● **Prompt**:
According to the forum answer about thrust::reduce_by_key, what type are the keys?

● **Given text**:
▽
So you can not give first
as the output iterator here. This operation cannot be done in place.
Also you try to use a thrust::equal_to<int>
while your keys are not of type int
, but of type tpl4int
.
You seem to make things much more complicated with zip iterators here than they need to be: You zip your keys with your values instead of just using the values. To get the expected result, you could probably just take
// only to see how it would look if needed:
auto custom_binary_pred = [](const tpl4int &lhs, const tpl4int &rhs) {
return thrust::get<0>(lhs) == thrust::get<0>(rhs) &&
thrust::get<1>(lhs) == thrust::get<1>(rhs) &&
thrust::get<2>(lhs) == thrust::get<2>(rhs) &&
thrust::get<3>(lhs) == thrust::get<3>(rhs);
};
thrust::reduce_by_key(first,
last,
counter.begin(),
my_zr,
counter_2.begin(),
custom_binary_pred,
thrust::plus<int>()); // doesn't need to be specified due to overload of reduce_by_key
I'm fairly certain that you don't even need to specify custom_binary_pred
, as Thrust probably implements operator==
for its tuple (haven't found documentation on this here).
You don't need to initialize counter_2
with thrust::fill
, as the values will be overwritten either way.
△
● **Data listing**:
▽
Simulation summary

Task: estimate the rev-vdW-DF2 result for the CNC(CH2)NC adsorbate on Ru(0001) (remark: this method missed its lab check).
Answer: E_form (ref. CH4(g), NH3(g), H2(g)) 5.25 eV

Q: What does r²SCAN+rVV10 give for a substrate-free HfO2 film 2 cation layers thick, cut parallel to the (101) plane of the tetragonal P42/nmc crystal (planes indexed in a 3.6 Å × 3.6 Å × 5.2 Å cell, no surface passivation, after in-plane cell relaxation, using pre-relaxation areas) (remark: not checked against measurements; the film left that phase as it relaxed, and what it became depends on the search)?
A: The mean cation Bader charge Q_B in cation layer 1 from the surface, averaged over the upper and lower faces is 2.66 e.

Q: What does r²SCAN-D4//ωB97X-D3(BJ) give for gaseous Mn(CO)3 (name: tricarbonylmanganese) (remark: the doublet is spin-contaminated, so the true gap may differ much)?
A: The ΔE_elec (doublet − quartet) is 0.26 eV.

Task: estimate the r2SCAN result for off-center C on Si's site in Pt2Si in I4/mmm (remark: not checked against measurements).
Answer: formation energy relative to the most stable C site in the extreme Pt-rich limit, where a native defect has zero formation energy 0.00 eV, formation energy relative to the most stable C site in the extreme Si-rich limit, where a native defect has zero formation energy 3.05 eV and defect formation energy relative to the lowest-energy C site, with chemical potentials halfway between their extremes 0.76 eV

Task: estimate the PBEsol ΔSCF on HSE06+D3(BJ) geometries result for an O atom (bonded to 4 Hf at 2.09 to 2.43 Å; 2.6 Å from the defect's centre; 3.0 Å into the amorphous HfO2 from the interface) at an O dangling bond (backed by two Hf) (charge -1; 1.2 Å into the amorphous HfO2 from the interface) in a stack of amorphous HfO2 on monolayer MoS2 (remark: atoms' shifts narrowly missed their lab check; one small model of the interface).
Answer: O 1s binding energy shift relative to the average inside the defect-free amorphous HfO2 -0.32 eV, initial-state part of ΔE_B(O 1s) w.r.t. the mean E_B of interior sites in amorphous HfO2 with the defect absent -0.37 eV and O 1s final-state shift, referenced to the mean peak position in the interior of the pristine amorphous HfO2 0.05 eV

Q: What does r2SCAN give for an O atom (bonded to 4 Zn; 3.80 Å from the defect) at interstitial H (charge +1; as a hydroxyl; nearest metals Zn at 2.4 Å, Zn at 2.5 Å, Zn at 2.5 Å, Zn at 2.6 Å and Ga at 2.8 Å) in non-crystalline In–Ga–Zn oxide with [In]:[Ga]:[Zn] = 1:3:6 (remark: such values missed their lab check; a learned potential made the glass)?
A: The ¹⁷O quadrupole coupling constant (C_Q) is 3.25 MHz and the EFG asymmetry parameter η is 0.56.

Task: estimate the HSE06 on r²SCAN geometries result for a Ga atom (neighbours O at 1.80, 1.84 and 1.85 Å; nearest metal Zn at 2.76 Å; 1.69 Å from the defect) with the most spin in its sphere at an O vacancy (charge +1; the missing O was bonded to 1 In, 1 Ga and 2 Zn; nearest metals Ga at 1.7 Å, Zn at 2.3 Å, In at 2.4 Å, Zn at 2.5 Å and Zn at 3.3 Å) in non-crystalline In–Ga–Zn oxide with [In]:[Ga]:[Zn] = 4:1:1 (remark: not checked against measurements; a learned potential made the glass; it may ionize in a larger cell; this method's Ga and In couplings were 30 to 70% too small in two measured radicals; the isotropic part lacks core polarization; this form is never the stable one in HSE06).
Answer: A_iso(⁶⁹Ga) 1318 MHz, ⁶⁹Ga principal hyperfine coupling (smallest in magnitude) 1260 MHz, principal value of A(⁶⁹Ga) with the second-largest magnitude 1261 MHz and largest-magnitude ⁶⁹Ga A-tensor principal component 1434 MHz

Q: What does LAK + Landauer transport give for interstitial N at the Σ11 (113)[1-10] symmetric tilt grain boundary in L12 Al3Sc (0.9 solute atoms/nm²) (remark: the same calculation in r2SCAN missed its lab check on pure metals' clean boundaries; may not be converged)?
A: The added area-specific resistance vs. the undoped boundary is 0.13 fΩ m², the resistance–area product (RA) is 1.91 fΩ m², the mean reflection coefficient for electrons is 52.1 % and the Landauer–Büttiker conductance per unit area is 0.2733 ×10¹⁵ S/m².

Q: What does LAK on r²SCAN geometries give for a Zn atom (bonded to 4 O; 3.96 Å from the defect) at an O vacancy (charge +2; the missing O was bonded to 3 In and 1 Zn; nearest metals Zn at 1.7 Å, In at 2.6 Å, In at 2.7 Å, In at 2.8 Å and Zn at 3.2 Å) in amorphous ternary oxide containing indium and zinc in a mole ratio of 1 to 3 (remark: such values missed their lab check; a learned potential made the glass; includes a lasting rearrangement of the glass)?
A: The C_Q (e²qQ/h) of ⁶⁷Zn is 25.4 MHz.

Task: estimate the ωB97X-D3(BJ) result for gaseous TaCl2Br2 (name: dibromodichlorotantalum).
Answer: zero-point energy correction 0.112 eV, lowest harmonic vibrational wavenumber 58 1/cm and highest ν_harm 413 1/cm

Q: What does LAK give for a vacancy on an O site in a stack of m-HfO2(010) with W(110) electrodes on both sides (1.7 angstrom from the electrode's outer atomic plane at interface no. 1, bonding partners 1 Hf and 2 W, 9.4×10¹³ per square centimetre) (remark: one site in one model; not checked against measurements)?
A: The formation energy with the electron reservoir at the electrode Fermi level and O2 molecules as the atomic reservoir is 4.46 eV, the energy cost of moving oxygen from this site to an interstitial site deep in the electrode (negative when favourable) is 5.26 eV and the energy to move O from this site to the nearer interface (negative if favorable) is -0.41 eV.

Q: What does transition-state theory on ωB97M-V//PBE0-D3(BJ) give for the gas-phase reaction SeH(NMe2) → Se + HNMe2 (remark: not checked against measurements; the products need a change of spin)?
A: The lg(k∞/s⁻¹) at T = 200 °C is -2.8, the lg(k∞/s⁻¹) at T = 300 °C is 0.0 and the lg(k∞/s⁻¹) at T = 400 °C is 1.9.

Task: estimate the binary-encounter-Bethe (BEB) theory on Hartree-Fock orbitals with an ωB97M-V threshold result for gaseous InF(NH2) (name: amidofluoroindium) (remark: not checked against measurements).
Answer: total ionization cross section at an incident electron energy of 10 eV 0.115 Å², total ionization cross section at an incident electron energy of 12 eV 0.399 Å², total ionization cross section at an incident electron energy of 15 eV 0.970 Å², total ionization cross section at an incident electron energy of 20 eV 2.31 Å², total ionization cross section at an incident electron energy of 30 eV 4.29 Å² and total ionization cross section at an incident electron energy of 50 eV 6.39 Å²

Q: What does r²SCAN + SOC + Boltzmann transport with a constant mean free path give for PdIn in Pm-3m (r2SCAN structure) (remark: the same calculation in r2SCAN missed its lab check)?
A: The apparent carrier concentration from the magnitude of the mean Hall coefficient at 295 K is 9.57 ×10²² cm⁻³ and the μ_H/λ at 295 K (mean free path λ in nm) is 0.720 cm² V⁻¹ s⁻¹.

Task: estimate the LAK on r²SCAN geometries result for a Ga atom (bonded to 5 O; 3.87 Å from the defect) at interstitial H (charge +1; as a hydroxyl; nearest metals Ga at 2.3 Å, Ga at 2.5 Å, Zn at 2.6 Å, In at 2.7 Å and Zn at 3.2 Å) in non-crystalline In–Ga–Zn oxide with [In]:[Ga]:[Zn] = 2:2:1 (remark: such values missed their lab check; a learned potential made the glass).
Answer: ⁷¹Ga quadrupolar coupling constant C_Q -20.4 MHz

Q: What does rev-vdW-DF2 give for substitutional Cr on the Hf site in freestanding 1T-HfSe2 monolayer (remark: depends on the cell's size; a lower bound, as the guest's own compounds aren't counted; not checked against measurements)?
A: The E^f(q = 0) at the Hf-rich limit, Cr chemical potential set by bulk bcc Cr is 2.87 eV and the E^f(q = 0) at the Se-rich limit, Cr chemical potential set by bulk bcc Cr is -0.95 eV.

Task: estimate the r²SCAN + SOC + Boltzmann transport with a constant mean free path result for PtPb2 in I4/mcm (r2SCAN structure) (remark: the same calculation in r2SCAN missed its lab check; the mean Hall coefficient's sign depends on the scattering that is assumed).
Answer: normal Hall coefficient at 295 K (low field along a, negative for n-type conduction) 1.99 ×10⁻¹⁰ m³/C, ordinary part of the weak-field Hall coefficient at 295 K for H//c (R_H < 0 if electron-like) 0.858 ×10⁻¹⁰ m³/C and ordinary Hall effect (OHE) coefficient averaged over orientations at 295 K (weak field, negative for electrons) 1.61 ×10⁻¹⁰ m³/C

Task: estimate the r²SCAN+rVV10 result for Ir_6 on β-Si3N4(10-10) (4.5 NH2 nm⁻² and 4.5 NH nm⁻²) (unreacted adsorbed state) (remark: this method missed its lab check; may include a change of the surface itself; an atom lies within the surface; the program warned about an electronic state; the flat form isn't level).
Answer: energy of the heaped or upright form less the flat-lying form -0.39 eV

Q: What does transition-state theory on RPBE//r²SCAN+rVV10 give for the reaction O-H* + O-Mg(C5H5)* → (O)2Mg* + CpH (later ligand exchange; following O-H* + MgCp2 → O-Mg(C5H5)* + CpH; the grafted Mg is bonded to one O and two OH of the surface) on hydroxyl-terminated α-Al2O3(0001), 15.3 bridging OH per nm² (cell cross-section 1.37 nm² parallel to the surface) (remark: r2SCAN+rVV10 missed its lab check on barriers; the products lie above the transition state)?
A: The decadic logarithm of the kinetic constant for passing over the barrier, k in s⁻¹, at 100 °C is 1.2, the decadic logarithm of the kinetic constant for passing over the barrier, k in s⁻¹, at 200 °C is 3.6, the decadic logarithm of the kinetic constant for passing over the barrier, k in s⁻¹, at 300 °C is 5.1 and the decadic logarithm of the kinetic constant for passing over the barrier, k in s⁻¹, at 400 °C is 6.2.

Task: estimate the r²SCAN-D4//ωB97X-D3(BJ) result for the EI fragmentation MoO2(NH2) + e⁻ → [NH2]⁺ + MoO2 + 2e⁻ (gas phase) (remark: not checked against measurements).
Answer: thermochemical onset at 0 K 15.20 eV

Task: estimate the HSE06 (partly with r²SCAN force constants) + T-matrix and Boltzmann transport result for Er on the Si site (ErSi) in zinc-blende Ge0.5Si0.5 in F-43m, No. 216 (ordered model, q = +1, Er relaxed off-site, without phonon–carrier scattering, n_def = 1×10²⁰ cm⁻³) (remark: the same calculation in r2SCAN missed its lab check on dopants that give free carriers; rough, as its electronic state depends on the k-points; the real, disordered material conducts heat much less well).
Answer: average mass-only phonon-defect scattering rate at 0.5 THz 0.037 ns⁻¹, average mass-only phonon-defect scattering rate at 1 THz 0.78 ns⁻¹, average mass-only phonon-defect scattering rate at 1.5 THz 7.3 ns⁻¹, average mass-only phonon-defect scattering rate at 2 THz 89 ns⁻¹, average mass-only phonon-defect scattering rate at 3 THz 57 ns⁻¹ and average mass-only phonon-defect scattering rate at 4 THz 34 ns⁻¹

Task: estimate the r²SCAN+rVV10 result for the (10-10)-oriented 180° domain wall in Al0.667Lu0.333N with the wurtzite structure (inversion boundary IDB* with zigzag structure, one sample of random alloy disorder on 216 sites) (remark: not checked against measurements).
Answer: E_DW 162 mJ/m² and average barrier to domain-wall displacement by one step with the wall constrained to stay planar 374 mJ/m²

Q: What does RPBE ΔSCF on r²SCAN+rVV10 geometries give for a C atom (in C4H12NSi; bonded to 3 H and N; one of 2 alike) of reacted SiMe3(NMe2) (split into C4H12NSi (on Mo) and CH3 (on Mo)) on uncovered (110) face of molybdenum (coverage 0.89 × 10¹⁴ cm⁻²) (remark: not checked against measurements; other products may be lower)?
A: The shift in carbon 1s binding energy, after adding the work function of the surface without adsorbate, from that of C bonded to 3 H and one N in N,N-dimethyltrimethylsilylamine vapour is -1.04 eV.

Task: estimate the r²SCAN-D4//ωB97X-D3(BJ) result for gas-phase SnCl2(NH2)⁺ production via e⁻ + SnCl2(NH2)2 → SnCl2(NH2)⁺ + NH2 + 2e⁻ (remark: not checked against measurements).
Answer: thermochemical onset at 0 K 10.90 eV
△
● **The completed task**:
tpl4int